The humour of this image attributed to Utagawa Kunisada II (1823–1880) lies in the fact that the octopus wears a white head scarf of a commoner. Either this depiction is the imagination of the woman or the octopus represents the male lover who sees himself as the tremendous lover that octopuses are purported to be.
Kunisada II was a loyal and talented pupil of the Utagawa school. He worked i the style of his mentor Kunisada but never reached his level of success. He was specialized in actor prints but also produced prints in other genres and subjects such as female portraits, shunga and prints featuring the Tale of Genji. Sometimes he joined forces with other ukiyo-e colleagues.

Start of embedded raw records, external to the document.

Se 0.931 -8.373 -7.478
Se 1.108 -1.12 -7.357
Ge -1.438 -6.927 -6.911
Li 1.809 -13.02 -6.673
Li 1.736 -6.055 -6.75
Se 5.052 -9.394 -6.612
Se -4.023 -5.954 -6.509
Se -0.271 -11.7 -6.051
Se -0.305 -4.666 -6.13
Li 5.612 -11.77 -6.016
Li -3.778 -8.478 -6.015
Ge 0.359 -9.53 -5.477
Ge 0.343 -2.307 -5.433
Se -5.42 -2.527 -5.123
Se 3.488 -6.105 -5.006
Ge 4.266 -8.288 -4.738
Se -1.518 -8.289 -4.58
Ge -4.812 -4.715 -4.632
Se -1.609 -1.325 -4.462
Cd 8.019 -9.432 -3.87
Cd -0.984 -5.637 -3.792
Te 2.251 -9.633 -3.7
Te 2.311 -2.398 -3.587
Li 2.895 -12.319 -2.922
Se 5.811 -8.358 -2.947
Li 2.949 -5.009 -2.832
Se -3.254 -4.834 -2.849
Li -2.708 -9.561 -2.459
Li -2.585 -2.447 -2.364
Se 0.704 -13.114 -1.972
Se 0.777 -5.897 -1.879
Li 1.452 -8.243 -1.383
Se 4.669 -11.778 -1.275
Se -4.422 -8.221 -1.172
Li -7.692 -4.734 -1.224
Se -0.563 -9.701 -1.009
Li 5.209 -9.398 -0.732
Se -0.6 -2.55 -0.705
Li -3.963 -5.804 -0.631
Ge -0.038 -11.854 -0.145
Ge -0.014 -4.71 -0.005

Se in place of one Li atom (Cd4Ge8Li15Se25Te4, charge +1), loosely relaxed in r2SCAN+rVV10:
56
Lattice="-9.1688 -3.5419 -0.0214 0.7462 0 -10.7189 9.1688 -10.6257 0.0214" pbc="T T T"
Se -5.131 -4.63 -10.539
Se 4.04 -8.168 -10.331
Ge -4.479 -2.416 -10.243
Ge 4.672 -5.943 -10.036
Se 7.947 -9.33 -9.848
Se -1.225 -5.742 -9.831
Cd -0.865 -1.317 -9.361
Cd -0.773 -8.31 -9.309
Te 2.636 -11.789 -9.089
Te 2.616 -4.648 -8.997
Se -3.125 -2.111 -8.354
Se -2.945 -9.346 -8.262
Li -5.948 -5.49 -8.338
Li 3.231 -9.218 -8.236
Li 7.112 -8.105 -7.793
Li -2.303 -4.445 -7.813
Se 0.972 -1.16 -7.387
Relaxed point defects in Zn2SnO4 (P4122)

Each is one defect in a periodic cell, named by the atoms that it adds and removes. Nearby atoms may have rearranged, and its site needn't be the most stable one. Unless it was free, the lattice is the bulk crystal's, which may come from another functional.

One O vacancy (O63Sn16Zn32, charge +2), loosely relaxed in r2SCAN:
111
Lattice="6.1333 6.1333 -8.6156 6.1333 -6.1333 -8.6156 -6.1333 6.1333 -8.6156" pbc="T T T"
Zn 4.746 6.111 -23.69
O 4.561 3.203 -21.617
O 4.568 6.074 -21.593
O 7.716 3.211 -21.468
Sn 3.07 4.698 -21.542
Zn 6.125 4.75 -21.537
Zn 4.579 7.685 -20.467
O 2.935 4.55 -19.468
Sn 7.567 3.053 -19.419
O 6.198 4.56 -19.424
O 2.929 1.56 -19.314
O 6.183 1.571 -19.317
O 9.062 1.563 -19.31
O 2.936 7.71 -19.304
Zn 4.577 4.582 -18.31
O 7.681 0.083 -17.267
Sn 3.052 1.403 -17.259
O 1.587 2.912 -17.323
O 7.724 2.937 -17.336
O 1.581 6.187 -17.286
O 1.589 9.05 -17.312
O 4.581 0.072 -17.167
O 10.7 0.063 -17.168
Zn 6.13 1.417 -17.225
Sn 9.205 1.423 -17.236
Zn 0.003 7.496 -17.229
Sn 3.072 7.571 -17.24
O 4.543 2.949 -17.082
O 4.574 6.162 -17.098
Zn 1.53 4.565 -16.194
Zn 1.555 10.694 -16.144
O 3.119 1.503 -15.16
O 9.334 1.592 -15.167
O 3.178 7.739 -15.16
Zn 4.774 -0.038 -15.1
O -0.064 1.542 -15.139
O 6.066 1.674 -15.113
Sn -1.409 3.047 -15.064
Zn -1.356 6.134 -15.073
O -0.062 7.689 -15.14
Sn -1.431 9.194 -15.065
O 3.219 -1.573 -14.997
O 6.091 -1.567 -15.028
O 9.345 -1.581 -14.996
Sn 4.516 2.94 -15.031
O -0.035 4.553 -15.013
O 3.272 4.576 -14.987
Zn 4.569 6.249 -15.025
O -0.056 10.691 -15.018
Zn 1.49 1.527 -13.96
Zn 7.718 1.573 -13.985
Zn 1.53 7.707 -13.998
O 4.564 -2.921 -13.016
O 4.571 -0.038 -13.005
O -1.596 3.207 -13.005
O 4.618 3.258 -13.023
O -1.588 6.07 -12.982
O 4.584 6.059 -13.004
Sn 3.074 -1.429 -12.928
Zn 6.144 -1.37 -12.926
O 1.564 -0.073 -12.852
O 7.706 -0.051 -12.878
Ta 1.951 2.709 12.7
O 1.01 9.989 12.694
O 3.716 11.1 12.673
O 10.33 8.052 12.799
O 5.382 5.543 12.871
Ta 10.018 3.578 12.987
O 2.942 4.597 12.976
O 9.931 5.431 12.989
O 7.72 6.85 13.037
O 4.794 8.844 13.36
O 3.612 2.257 13.586
O 1.597 0.873 13.698
O 9.772 11.055 13.701
O 0.761 3.935 13.781
Ta 1.787 5.795 14.079
Ta 9.683 6.962 14.14
Ta 8.256 10.123 14.151
O 6.874 11.388 14.22
Ta 3.403 0.474 14.298
Ta 6.534 5.881 14.322
O 9.317 3.132 14.707
O 2.991 7.074 14.804
O 0.173 6.477 15.014
O 8.741 8.471 14.982
O 3.059 10.038 15.023
O 6.404 4.134 15.077
O 8.354 5.69 15.222
Ta 4.21 8.551 15.154
O 5.032 0.831 15.404
O 5.624 7.032 15.382
O 2.419 4.418 15.681
O 5.858 9.615 15.833
H 0.142 0.222 16.014
Ta 6.672 0.335 16.041
O 2.537 1.316 16.009
Ta 8.055 3.764 15.979
O 8.26 10.844 16.174
O 7.517 2.006 16.439
H 6.385 9.154 16.545
H 1.238 7.856 16.63
H 10.258 1.476 16.672
H 1.255 9.596 16.745
C 2.971 4.278 16.814
C 10.69 0.498 16.9
C 2.983 1.727 17.137
H 4.361 5.849 17.144
O 3.738 8.55 17.148
C 9.172 10.913 17.146
O 9.632 4.105 17.22
H 2.686 6.313 17.339
C 1.363 8.68 17.336
C 3.202 3.058 17.489
C 3.395 5.516 17.538
H 0.234 0.585 17.75
O 7.088 4.543 17.655
H 3.366 11.267 17.696
O 7.318 8.626 17.811
H 0.539 5.645 17.887
O 5.899 11.347 17.872
C 2.727 8.683 17.952
H 0.572 8.649 18.084
C 3.246 0.665 18.16
C 9.829 4.743 18.325
C 9.104 10.154 18.268
H 5.605 10.548 18.376
H 2.292 0.237 18.482
H 3.64 3.179 18.471
H 0.694 4.052 18.594
H 3.494 5.361 18.61
C 8.153 9.105 18.578
C 0.13 4.985 18.658
C 7.449 5.02 18.781
H 3.788 1.036 19.028
H 6.266 1.405 19.026
H 9.853 10.356 19.025
C 8.795 5.179 19.136
H 5.841 6.294 19.265
C 2.868 8.817 19.316
H 0.26 5.444 19.636
O 5.151 9.446 19.561
O 6.177 2.075 19.73
C 6.348 5.424 19.696
H 5.639 4.597 19.751
H 1.957 8.756 19.9
C 8.254 8.584 19.993
C 4.077 9.061 20.045
H 9.033 5.647 20.078
H 7.513 7.81 20.158
H 9.26 8.205 20.19
H 6.399 1.586 20.526
H 6.712 5.672 20.691
H 8.073 9.407 20.688
C 3.994 8.861 21.546
H 3.714 7.831 21.781
H 4.953 9.095 22.003
H 3.221 9.505 21.972

A slab (C20H36O70Ta24), relaxed in r2SCAN+rVV10 with the first 49 atoms held:
150
Lattice="11.1278 0 0 -0.443 11.4116 0 0 0 32.5" pbc="T T F"
H 3.724 9.519 6
H 2.882 7.387 6.176
O 2.842 9.295 6.318
O 2.924 6.495 6.567
H 0.595 9.244 6.573
H 1.854 0.684 7.546
O 0.745 9.534 7.479
H 6.773 5.905 7.679
O 9.882 7.999 7.74
O 7.698 6.181 7.752
O 4.599 10.291 7.785
O 2.536 0.328 8.125
O 4.84 5.154 8.054
Ta 2.679 9.712 8.248
Ta 3.183 6.081 8.387
O 7.596 0.341 8.471
O 9.711 10.951 8.577
H 5.228 4.593 8.747
O 1.61 5.16 8.701
O 10.525 2.332 8.774
O 10.202 5.142 8.752
Ta 9.133 6.652 8.841
O 3.209 7.957 8.753
Ta 5.841 0.005 9.033
O 1.934 2.64 8.963
Ta 10.502 9.309 9.037
O 4.866 1.625 9.154
Ta 9.224 1.087 9.33
Ta 0.371 3.85 9.551
O 7.918 2.576 9.663
O 1.227 9.525 9.707
Ta 3.028 1.444 9.814
O 8.508 8.423 9.819
O 3.427 10.754 9.916
O -0.254 7.551 10.129
O 3.652 5.793 10.381
O 8.093 5.995 10.474
O 5.946 4.169 10.618
O 5.814 10.594 10.649
Ta 7.89 4.029 10.814
O 9.86 3.814 10.904
O 9.649 0.663 11.041
O 5.704 8.032 10.97
O 10.435 9.963 11.014
O 1.763 1.004 11.234
O 3.557 2.826 11.165
O 1.224 3.877 11.188
Ta 7.494 7.897 11.373
O 2.809 8.551 11.393
Ta 4.329 4.619 11.559
Ta 0.794 8.427 11.568
Ta 4.366 9.516 11.556
Ta -0.236 11.407 12.232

Kunisada II’s career started in 1844 as Kunimasa III. He was adopted by Kunisada when he married his oldest daughter Osuzu. Around 1850 he changed his name form Kunimasa III to Kunisada II. A diligent worker, Kunisada II produced over forty print series and nearly 200 various titles. Unfortunately there was a reduced demand for his work at…from… the start of the Meiji period.
Later he became the head of the Utagawa school and in honor of the founder changed his name in Toyokuni IV. He stopped as a designer of prints and books around 1874. He died at the age of 58, on July 20, 1880 and was buried at the Banshoin Kounji cemetery, jut like his mentors Toyokuni and Kunisada.